=== TEXT PASSAGE ===
I am beyond livid at the teacher

No, I didnt tell the mom that my DD did the telling.

The teacher ran into this mom at the supermarket and told her, so she could not have read the email to her. I also have a problem with the teacher discussing my kid out in public.
More children were told by the bully not to tell, and since my DD is "friends" with the bully, she would be the last person you would expect.
This family is one of those cases where I like talking with the mom, but dread her children. She thinks they are so good and they are wild and nasty.
 
No, I didnt tell the mom that my DD did the telling.

The teacher ran into this mom at the supermarket and told her, so she could not have read the email to her. I also have a problem with the teacher discussing my kid out in public.
More children were told by the bully not to tell, and since my DD is "friends" with the bully, she would be the last person you would expect.
This family is one of those cases where I like talking with the mom, but dread her children. She thinks they are so good and they are wild and nasty.

I guess next time handle it yourself. You knew of the problem but passed it off to the teacher.
 
I also wouldn't be so sure that the teacher told. I would ask the mother of the bully if she wouldn't mind forwarding the email to you since your daughter is now involved. If she demurs, then that's a red flag that she's making it up.

If she won't let you see the letter, I would say something back to her like, I'm sure the teacher is mistaken, my daughter was not involved.

Actually, if it were me in the situation, I'd say "honey, your kid has some issues. We all know it, we've all seen it, we're trying to help you here but you have to understand that your kid is making other kids miserable, and if you don't seek help for her she's eventually going to be ostrasized, as will you, since nobody wants their child to hang out with your child. I understand that this isn't my fight and that my daughter was not directly involved, however she was standing up for the victim. I appreciate your concern about what is happening, and I am happy to meet with you, the teacher, the VICTIM, and your daughter and I'm sure we can work this all out amicably."

At which point she'll run because she doesn't want to face the fact that she's got a kid with behavioral problems. But at least you're not longer on the defensive. It's REALLY challenging to use the words above with people like that, but the more you do it, the easier it gets.

I know.:cool2:

I like this idea. The mom thinks her kid is "practical joking"??? The mom is wrong. And she needs to know it. If the teacher is discussing things in public about your child after a specific request not to do so, then I'd also speak to the teacher.
 

As a teacher, please contact the teacher first and express your concerns. This would give you both sides of the picture.
 
My child witnessed someone being bullied. The bully told my child not to tell. We know the bully quite well. I told my DD that I could not call this girls mother as it happened at school and not home.
My DD decided to email the teacher about it. Teacher responds that she will take care of it and not tell how she found out.
I don't understand why you didn't call the girl's mother or the teacher.
 
The teacher could have given every single specific.... except the name.
===
ACTIVITIES
• A. State where, according to the bullying discussion, the teacher ran into the mom.
• B. List everyone whom the writer in the bullying discussion offers to meet in the sentence that begins "I appreciate your concern about what is happening", using the text's own words for each.
=== RAW DATA ===
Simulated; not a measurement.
{"formula": "Sr2Pd5Ga4", "space_group": "Fmmm", "property": "plasma frequency and Fermi velocity", "method": {"name": "r²SCAN", "program": "The DFT code and BoltzTraP2 26.3.1", "known_error": "In our tests on 28 metals, its plasma frequencies missed the measured ones by 13% in the median and were mostly too high, most of all in the magnets Fe and FeSn, at 1.7 and 2.6 times the measured."}, "notes": ["BoltzTraP2 interpolated the bands from 1144 irreducible k-points. The sums over the Fermi surface are at 300 K, without spin–orbit coupling. The plasma frequency is Drude's, unscreened. All electrons are taken to have one mean free path λ, which isn't calculated. Correlations that make electrons heavier are left out."], "structure": {"cell": {"a": 5.756, "b": 9.923, "c": 15.191}, "sites": [["Sr", "8i", 0, 0, 0.3674], ["Pd", "4a", 0, 0, 0], ["Pd", "8e", 0.25, 0.25, 0], ["Pd", "8f", 0.25, 0.25, 0.25], ["Ga", "16m", 0, 0.1613, 0.1281]], "relaxed_in": "r²SCAN", "starting_structure": "a calculated one from the Alexandria database"}, "values": {"plasma_frequency_eV": 3.35, "rms_fermi_velocity_1e5_m_per_s": 4.55, "resistivity_times_mean_free_path_1e-16_ohm_m2": 21.9, "lowest_plasma_frequency_eV": 2.65, "highest_plasma_frequency_eV": 4.32, "resistivity_times_mean_free_path_along_best_axis_1e-16_ohm_m2": 14.5, "resistivity_times_mean_free_path_along_worst_axis_1e-16_ohm_m2": 30.7}, "ground_state": {"method": "r²SCAN", "program": "dft", "energy_above_hull_meV_per_atom": 31, "magnetic_order": "none"}, "notes_on_the_results": {"notes": ["The plasma frequency is 4.32 eV along c, 2.84 along a and 2.65 along b, with a root mean square of 3.35. On their own k-mesh, these sums have 0.41 states per eV and atom at the Fermi level.", "The resistivity times λ is 14.5 × 10⁻¹⁶ Ω m² along c, 28.3 along a and 30.7 along b, with a harmonic mean of 21.9."]}, "run_times": {"this_property": ["r²SCAN single point with band energies, 7 runs (11 atoms, 245 k-points): from 10 s (bands at 72 k-points) to 38 s (bands at 1,144 k-points) on 16 vCPUs (AMD EPYC), summing to 2.8 min.", "BoltzTraP2, band interpolation and Boltzmann transport, 4 runs (11 atoms, 5 bands): from 5 s (72 irreducible k-points) to 11 s (1,144 irreducible k-points) on 4 vCPUs (AMD EPYC), summing to 28 s.", "Together these used 46 vCPU-minutes."]}}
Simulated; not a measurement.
{"formula": "La2AgAl6Si4", "space_group": "R-3m", "property": "Bader charges", "method": {"name": "r²SCAN, with Bader's analysis of the density", "program": "our DFT code", "known_error": "In our tests on over 100 crystals, our DFT code's and VASP's mean charges of an element differed by 0.01 e in the median, and by about 0.3 e at most, in perchlorates, where our DFT code's match a calculation with all the electrons."}, "notes": ["Sites are numbered by element in the order of the structure's list, and are given only where an element's atoms differ by 0.05 e or more.", "A Bader charge is not an oxidation state: in a salt it's usually smaller, and in an alloy it also counts how the atoms share the space.", "Our own script averages the atoms' charges, and gives any maximum of the density on a bond between two like atoms of a non-metal or metalloid to those atoms.", "Electrons between the atoms, as in an electride, count as an atom's unless the density has a maximum there."], "structure": {"cell": {"a": 4.224, "c": 53.01}, "sites": [["La", "6c", 0, 0, 0.4335], ["Ag", "3a", 0, 0, 0], ["Al", "6c", 0, 0, 0.0495], ["Al", "6c", 0, 0, 0.1844], ["Al", "6c", 0, 0, 0.3178], ["Si", "6c", 0, 0, 0.1367], ["Si", "6c", 0, 0, 0.2694]], "relaxed_in": "r²SCAN", "starting_structure": "a guess, made by putting other elements into a structure that a learned potential had relaxed, and scaling its cell"}, "values": {"mean_charges_e": {"La": 1.44, "Ag": -3.15, "Al": 1.68, "Si": -2.46}, "charges_of_unlike_sites_e": {"Al1": 1.68, "Al2": 1.76, "Al3": 1.61}, "mean_basin_volumes_Å3": {"La": 23.3, "Ag": 34.0, "Al": 9.3, "Si": 34.1}}, "ground_state": {"method": "r²SCAN", "program": "our DFT code", "energy_above_hull_meV_per_atom": 12, "magnetic_order": "none"}, "run_times": {"this_property": ["Our DFT code, r²SCAN single point with Bader charges (13 atoms, 361 k-points): 35 s on 4 vCPUs (AMD EPYC)."]}}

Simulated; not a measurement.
{"formula": "Cs6PdSb2", "space_group": "R-3m", "property": "electric field gradients and quadrupole couplings", "method": {"name": "r²SCAN+rVV10", "program": "our DFT code", "known_error": "In our tests on 74 crystals, 83 quadrupole couplings of various elements lay typically 10% from the measured ones, and within 25% four times in five, though small ones can be far off."}, "notes": ["The gradients are for atoms at rest. Vzz is the tensor's principal value of largest size. A coupling is the size of eQVzz/h, for the isotope's tabulated quadrupole moment Q (Stone, IAEA, INDC(NDS)-0833, 2021). A site's number counts its element's sites in the structure's order.", "Spin–orbit coupling is left out, which can move the gradients at and beside Sb. In our tests it moved some heavy elements' by next to nothing, and Bi's in Bi₂Se₃ by over half.", "The gradient at Pd is what is left of large parts that cancel. In our repeats of gradients over 0.3 × 10²¹ V/m² that passed our other checks, our DFT code's and VASP's sizes differed by over a quarter at 3 of 36 sites of Pd and 12 of 55 of Pt."], "caution": "Some of these results are doubtful; see the notes after them.", "structure": {"cell": {"a": 6.4, "c": 33.614}, "sites": [["Cs", "6c", 0, 0, 0.1939], ["Cs", "6c", 0, 0, 0.3079], ["Cs", "6c", 0, 0, 0.4216], ["Pd", "3a", 0, 0, 0], ["Sb", "6c", 0, 0, 0.0801]], "relaxed_in": "r²SCAN+rVV10", "starting_structure": "a guess, made by putting other elements into a known structure and scaling its cell"}, "values": {"sites": {"Cs1": {"Vzz_1e21_V_per_m2": -5.63, "asymmetry": 0.0, "isotope": "133Cs", "quadrupole_coupling_size_MHz": 0.467, "highest_NQR_line_MHz": 0.1}, "Cs2": {"Vzz_1e21_V_per_m2": 10.4, "asymmetry": 0.0, "isotope": "133Cs", "quadrupole_coupling_size_MHz": 0.866, "highest_NQR_line_MHz": 0.186}, "Cs3": {"Vzz_1e21_V_per_m2": 17.5, "asymmetry": 0.0, "isotope": "133Cs", "quadrupole_coupling_size_MHz": 1.45, "highest_NQR_line_MHz": 0.31}, "Pd": {"Vzz_1e21_V_per_m2": -12.1, "asymmetry": 0.0, "isotope": "105Pd", "quadrupole_coupling_size_MHz": 193, "highest_NQR_line_MHz": 58.0}, "Sb": {"Vzz_1e21_V_per_m2": 5.71, "asymmetry": 0.0, "Vzz_axis": "along c (towards a neighbouring Pd)", "isotope": "121Sb", "quadrupole_coupling_size_MHz": 75.0, "highest_NQR_line_MHz": 22.5}}}, "ground_state": {"method": "r²SCAN+rVV10", "program": "our DFT code", "energy_above_hull_meV_per_atom": 55, "magnetic_order": "none"}, "notes_on_the_results": {"notes": ["By Löwdin's projections, Sb's p orbital along the axis of Vzz holds 1.24 electrons, and the two across it 1.30 each on average. These counts move charge from anions to cations, so they compare only between sites with like neighbours, and to about 0.03 electron. In our tests an imbalance of under 0.2 electron followed the gradient poorly.", "At Cs1, Cs2, Cs3 and Pd, a coarser mesh of k-points may change the gradient by up to a quarter, or by 0.04 × 10²¹ V/m² where it is small.", "The remaining notes are on the crystal's structure and ground state.", "The ground state's bands, in r²SCAN+rVV10, touch or overlap only slightly, and that functional can close a real gap."]}, "run_times": {"this_property": ["Our DFT code, r²SCAN+rVV10 single point with electric field gradients, 2 runs (9 atoms): 15 s (500 k-points) and 28 s (1,323 k-points) on 16 vCPUs (Intel Xeon).", "Our DFT code, r²SCAN+rVV10 single point (9 atoms, 256 k-points): 14 s on 16 vCPUs (Intel Xeon).", "Together these used 15 vCPU-minutes."]}}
===
ANSWERS BY ITEM NUMBER
• A. At the supermarket.

• B.
- you
- the teacher
- the VICTIM
- your daughter